A century further on, many words pertaining to indigenous plants and animals were attested in Filipino scientific publications, such as the Philippine Journal of Science and the Philippine Agricultural Review, as well as Filipino books on botany and anthropology.
1909 Philippine Agric. Rev. 2 590 A new variety of coffee known as ‘robusta’..was discovered some years ago growing wild on the estates in Africa.
More recent quotations come from Filipino-American news publications such as Filipinas Magazine, Filipino Reporter and Filipino Express, as well as the widely read local broadsheet Philippine Daily Inquirer and the business magazine Business World:
2006 Philippine Daily Inquirer (Nexis) 23 Sept., That blind item I wrote some months ago about a PBA assistant coach being involved in cybersex should have served as a wake-up call.
2000 Business World (Philippines) (Nexis) 14 Apr. 42 Its Manila office is sponsoring ‘Nursingly Yours, The Netherlands,’ a program which will provide training for qualified Filipino nurses.
2000 Philippine Daily Inquirer (Nexis) 15 Mar. 9 Policemen who’ve grown uhhh, overnourished, by helping themselves to free meals at the expense of hapless carinderia owners.
1999 Business World (Philippines) 22 Jan. 33/1 Texting has become so popular that it introduced a convenient new communication channel.

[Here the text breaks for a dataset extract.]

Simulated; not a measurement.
{"formula": "Cd3BeTe4", "space_group": "P-43m", "property": "point defect", "of": {"defect": "Te vacancy"}, "method": {"name": "HSE06 supercell at one k-point, with the atoms held where r²SCAN+rVV10 left them after a search in PBEsol, and corrected for its size", "program": "VASP 6.6.1, with our DFT code for the band gap and the permittivities, and pydefect 0.10.1 for the correction", "known_error": "Seven anion vacancies' levels were 0.5 eV from measured ones on average."}, "notes": ["Charges from +2 to −4 were calculated, in a supercell of 48 atoms whose images lie 10.9 Å apart. There, at one mean-value k-point, away from Γ, VASP relaxed 20 defect structures with PBEsol, and then, with r²SCAN+rVV10, the best at each charge that the defect held. A relaxation stops, often at its first step in the second functional, once it is predicted to gain under 4 meV more in the first or 8 meV in the second, and that gain is counted. One that runs out of steps may have up to 50 meV left. The size correction (after Kumagai and Oba) uses a static permittivity of 10.2.", "Only the nearest neighbours are listed, so longer bonds may be left out.", "The remaining notes are on the crystal's structure and ground state.", "The gap in r²SCAN+rVV10 is typically 20 to 30% too narrow, by our tests.", "With spin–orbit coupling a gap in r²SCAN+rVV10 is usually too narrow, so it needn't be nearer the real one than the gap without."], "caution": "Some of these results are doubtful; see the notes after them.", "structure": {"cell": {"a": 6.294}, "sites": [["Cd", "3c", 0, 0.5, 0.5], ["Be", "1a", 0, 0, 0], ["Te", "4e", 0.2278, 0.2278, 0.2278]], "relaxed_in": "r²SCAN+rVV10", "starting_structure": "a calculated one, made by putting other elements into a structure from the Materials Project or the Crystallography Open Database and relaxing it with the learned potential PET-OMat"}, "values": {"host_band_gap_eV": 2.1, "stable_charges": [2, 0, -2], "transition_levels": [{"charges": "+2/0", "above_valence_band_eV": 0.82, "below_conduction_band_eV": 1.27}, {"charges": "0/-2", "above_valence_band_eV": 1.88, "below_conduction_band_eV": 0.22}]}, "ground_state": {"method": "r²SCAN+rVV10", "program": "our DFT code", "energy_above_hull_meV_per_atom": 30, "magnetic_order": "none"}, "notes_on_the_results": {"notes": ["VASP then ran HSE06 on five of the defect's structures and on the perfect cell, with the atoms held. Those are the states that were stable in r²SCAN or might become so, and the hybrid hasn't tested any other charge. The valence-band top is the perfect cell's highest level, moved by r²SCAN's step from its k-point to the true top, and the gap of 2.1 eV is HSE06's by our DFT code. These values leave out spin–orbit coupling, which narrows the ground state's gap by 0.26 eV.", "As the Fermi level rises through the gap, the defect's charge goes from +2 to 0, then −2. (+2/0) lies 0.82 eV above the valence-band top and 1.27 eV below the conduction-band bottom. It takes more than one electron at once (negative U), and there the charge +1 lies 0.59 eV higher. (0/−2) lies 1.88 eV above the valence-band top and 0.22 eV below the conduction-band bottom. It takes more than one electron at once (negative U), and there the charge −1 lies 0.27 eV higher.", "Counting from the valence-band top, the study from r²SCAN+rVV10's energies, in the same gap, has (+2/0) at 0.54 eV; (0/−2) at 1.74 eV.", "At a charge of +2, its nearest Be (at first 2.48 Å away) moves about 0.7 Å outwards, and its 3 nearest Cd (at first 2.82 Å away) move about 0.6 Å outwards. At a charge of 0, its nearest Be (at first 2.48 Å away) moves about 0.7 Å outwards, and its 3 nearest Cd (at first 2.82 Å away) move about 0.65 Å inwards. At a charge of −2, one Cd atom nearby moves 2.0 Å towards the site, and then has 1 Be at 2.48 Å and 2 Cd at 3.15 to 3.19 Å.", "That near the conduction-band bottom, and at so high a charge, (0/−2) may not lie in the gap at all, given the error of the correction for the cell's size."]}, "run_times": {"this_property": ["Our DFT code, r²SCAN single point, 2 runs (8 atoms): 6 s (54 k-points) and 12 s (256 k-points) on 4 vCPUs (AMD EPYC).", "Our DFT code, r²SCAN single point with band energies, 2 runs (8 atoms, 54 k-points): 6 s (bands at 8 k-points) and 7 s (bands at 19 k-points) on 4 vCPUs (AMD EPYC).", "Our DFT code, HSE06 single point with band energies (8 atoms, 54 k-points, bands at 2 k-points): 37 s on 16 vCPUs (AMD EPYC).", "Our DFT code, r²SCAN single point with band energies (8 atoms, 5×5×5 k-mesh, bands at 4 k-points): 9 s on 4 vCPUs (AMD EPYC).", "Our DFT code, r²SCAN DFPT Γ-point phonons, permittivity and Born charges with their ground state (8 atoms, 54 k-points, 6×6×6 k-mesh for the density and further k-points of its own for the field's response): 1.8 min on 4 vCPUs (AMD EPYC).", "pydefect, finite-size charge corrections, 26 runs: 2 to 4 s each on 4 vCPUs (AMD EPYC), summing to 67 s.", "Its runs, timed or not, include those on the perfect crystal, and the semilocal search for the defect's structures."]}}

This is the present situation, but how about the future? The good news is that editorial interest at the OED is now moving towards more contemporary examples that are more in keeping with modern Filipino life. Apart from borrowing from the local languages, there are plenty of other means by which the lexicon of a colonial language can be enriched when it is adopted in a foreign land. There is semantic change, or the assignation of new meanings to existing words. The word salvage went through this process when its meaning changed from the original “to rescue” to its current Filipino meaning of “to summarily execute”. There are also a number of ways to coin new words, like derivation, compounding, clipping, abbreviation and conversion. Recent editorial research at the OED traced the first usage of mani-pedi, the clipping and blending of the words manicure and pedicure, to an essay by Filipino writer Kerima Polotan-Tuvera published in the 1970s. The OED is also extending its research to fields beyond flora and fauna, with food being a particularly good source of a wealth of new words. In my search, I found one Filipino dish that entered the dictionary very recently, in December 2011.
1. In Filipino cookery: a spicy stew, typically consisting of pork, poultry, or seafood cooked in a vinegar-based sauce, seasoned with garlic, soy sauce, bay leaves, and peppercorns.
Seems to me like a very auspicious start.